A helicopter pilot wakes up on a train in a different body, forced to keep reliving a terrorist bombing until he catches the culprit.

A movie doesn’t need to be complicated to be great. Source Code gets in, lays out its plot, wraps up, and jams the hell out of there. It’s a swift, exciting 90 minutes that triumphs by cutting the fat and delivering the gods. Just like Wes Craven’s Red Eye, it’s a stellar genre exercise for the very reason that it’s sleek and taut, using tropes the audience is already familiar with to bypass the exposition bottleneck and immediately begin pouring gasoline directly onto the flames.

A sci-fi reimagining of the Groundhog Day format, Source Code tells the bulk of tis story through subtle changes in the repeated formula, letting character and theme organically build off from that constant structure. Jake Gyllenhaal easily navigates the ever-shifting goals of his character, giving a breezy performance that reliably sells anger, humor, fear, and angst, sometimes sandwiched within seconds of each other. There’s a little slippery CGI and Jeffrey Wright’s performance as a shadowy government figure slips a little to often into honey-baked hamminess, but overall Source Code is a dazzling jolt of genre electricity.

Rating: 8/10

The Day After Tomorrow


Year: 2004
Director: Roland Emmerich
Cast: Dennis Quaid, Jake Gyllenhaal, Emmy Rossum
Run Time: 2 hours 4 minutes
MPAA Rating: PG-13

A scientist races to save his son, who is trapped in New York during a world-shattering superstorm brought on by global warming.

Here’s one of my favorite anecdotes about The Day After Tomorrow: Director Roland Emmerich screened an early cut for a group of scientists to get their opinion on its accuracy. They said it was laughably incorrect, but they still enjoyed the heck out of it. That’s a pretty accurate descriptor of the Emmerich style. Where he goes wrong in depicting hard science, viable survival techniques, and human emotion, he goes right in delivering an inimitable popcorn disaster movie experience.

Emmerich must have a really strong glasses prescription, because he sees everything bigger than anybody else can. He sees storms and story beats as grand, operatic measures, a parade of bold images and sounds totally devoid of detail or nuance. Characters that we’re never asked to care about will suddenly burst forth with a monologue about a wasted future of humanity’s hubris, because Emmerich will never subtly develop a theme for his audience when a sledgehammer will do.

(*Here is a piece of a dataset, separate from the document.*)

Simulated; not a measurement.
{"formula": "NbP4S10Cl5", "space_group": "P-1", "property": "effective masses", "method": {"name": "r²SCAN+rVV10 without spin–orbit coupling or phonons, as the bare bands' conductivity masses, averaged over each edge's carriers at 300 K", "program": "The DFT code and BoltzTraP2 26.3.1"}, "notes": ["A carrier's mass is the harmonic mean over directions.", "The distance to the next band is the least at one k-point, among the states within 0.1 eV of the edge.", "A density-of-states mass gives the effective density of states at 300 K, and can lie under the conductivity mass where a band isn't parabolic.", "Values are capped at 50 mₑ. A heavier mass is only rough, and the interpolation's noise can make it far too light.", "Coordinates of k are in the reciprocal axes of the conventional cell."], "caution": "The crystal's structure or ground state is in some doubt; see the notes after the results.", "structure": {"cell": {"a": 9.532, "b": 10.846, "c": 11.414, "alpha": 71.39, "beta": 68.24, "gamma": 67.61}, "sites": [["Nb", "2i", 0.0467, 0.1334, 0.336], ["P", "2i", 0.0097, 0.3285, 0.7597], ["P", "2i", 0.3026, 0.0422, 0.8416], ["P", "2i", 0.3073, 0.3572, 0.8432], ["P", "2i", 0.3896, 0.2695, 0.5565], ["S", "2i", 0.0611, 0.1208, 0.8506], ["S", "2i", 0.0652, 0.4358, 0.8531], ["S", "2i", 0.1477, 0.3492, 0.5658], ["S", "2i", 0.2103, 0.5984, 0.2312], ["S", "2i", 0.349, 0.854, 0.9267], ["S", "2i", 0.3563, 0.15, 0.9352], ["S", "2i", 0.3548, 0.4549, 0.9299], ["S", "2i", 0.4402, 0.0619, 0.6476], ["S", "2i", 0.4453, 0.3765, 0.6495], ["S", "2i", 0.5119, 0.2886, 0.379], ["Cl", "2i", 0.0739, 0.7852, 0.8228], ["Cl", "2i", 0.1363, 0.7076, 0.5429], ["Cl", "2i", 0.1416, 0.013, 0.5379], ["Cl", "2i", 0.2173, 0.9408, 0.2561], ["Cl", "2i", 0.2321, 0.2435, 0.2585]], "relaxed_in": "r²SCAN+rVV10", "starting_structure": "a calculated one from the Materials Project"}, "values": {"electron_mass_mₑ": "over 50", "electron_masses_by_direction_mₑ": {"at 15° from c": 45, "at 4° from b": "over 50", "normal to the bc plane": "over 50"}, "electron_density_of_states_mass_mₑ": 14, "effective_density_of_conduction_states_at_300_K_per_cm3": 1.3e+21, "conduction_bottom_at": "zone-boundary point k = (0, 0.5, 0.5)", "distance_to_the_next_conduction_band_eV": 0.14, "hole_mass_mₑ": 4.7, "hole_masses_by_direction_mₑ": {"at 24° from [11−1]": 2.4, "at 22° from [1−1−1]": 6.7, "at 23° from a": 13}, "hole_density_of_states_mass_mₑ": 7.4, "effective_density_of_valence_states_at_300_K_per_cm3": 5e+20, "valence_top_at": "Γ", "distance_to_the_next_valence_band_eV": 0.0}, "ground_state": {"method": "r²SCAN+rVV10", "program": "dft", "energy_above_hull_meV_per_atom": 0, "magnetic_order": "none"}, "notes_on_the_results": {"notes": ["Electrons, whose edge lies at the zone-boundary point k = (0, 0.5, 0.5): 45.3 mₑ at 15° from c, 210 at 4° from b and 2500 normal to the bc plane, with a harmonic mean of 110. Their density-of-states mass, with all bands and valleys, is 13.6 mₑ. At the edge's own wavevector, the next band lies 0.17 eV higher. Among the states within 0.1 eV of the edge, that vertical distance falls to about 0.14 eV.", "The remaining notes are on the crystal's structure and ground state.", "In our tests on crystals of molecules, so narrow a gap in r²SCAN+rVV10 was typically 25 to 40% narrower than HSE06's."], "on_the_method": {"known_error": "We have no test on crystals of molecules or on bands as narrow as its electrons' and holes', whose masses depend strongly on the functional, and whose real carriers often hop as small polarons."}}, "run_times": {"this_property": ["r²SCAN+rVV10 single point with band energies, 5 runs (40 atoms, 12 k-points): from 50 s (bands at 273 k-points) to 2.3 min (bands at 253 k-points) on 16 vCPUs, summing to 6.8 min.", "BoltzTraP2, band interpolation and Boltzmann transport (40 atoms, 12 bands, 517 irreducible k-points): 8 s on 4 vCPUs (AMD EPYC).", "Together these used 1.8 vCPU-hours."]}}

Frankly, his style works. The man knows how to frame himself some elegant destruction. His commitment to capturing the most instantly iconic images possible does come at the expense of character, plot, and (occasionally) pacing, but since when does a disaster film need those things? When it comes to characters we actually know, he plays it annoyingly safe with their fates, but his destruction of inanimate objects and nameless extras is beyond compare. He does indulge a bit in his 2012 habit of “people outrunning improbably finite weather patterns,” but not enough to cause any lasting damage. All in all, The Day After Tomorrow is a fun, incredibly realized disaster flick with a message. It might be burned across the film in gasoline, but it means well.

Rating: 7/10

The Descendants

Year: 2011
Director: Alexander Payne
Cast: George Clooney, Shailene Woodley, Amara Miller
Run Time: 1 hour 55 minutes
MPAA Rating: R

Matt King’s wife has an accident and winds up in a coma, giving him the job of telling friends and family that she’s going to die. People can be unhappy even in Hawaii, see?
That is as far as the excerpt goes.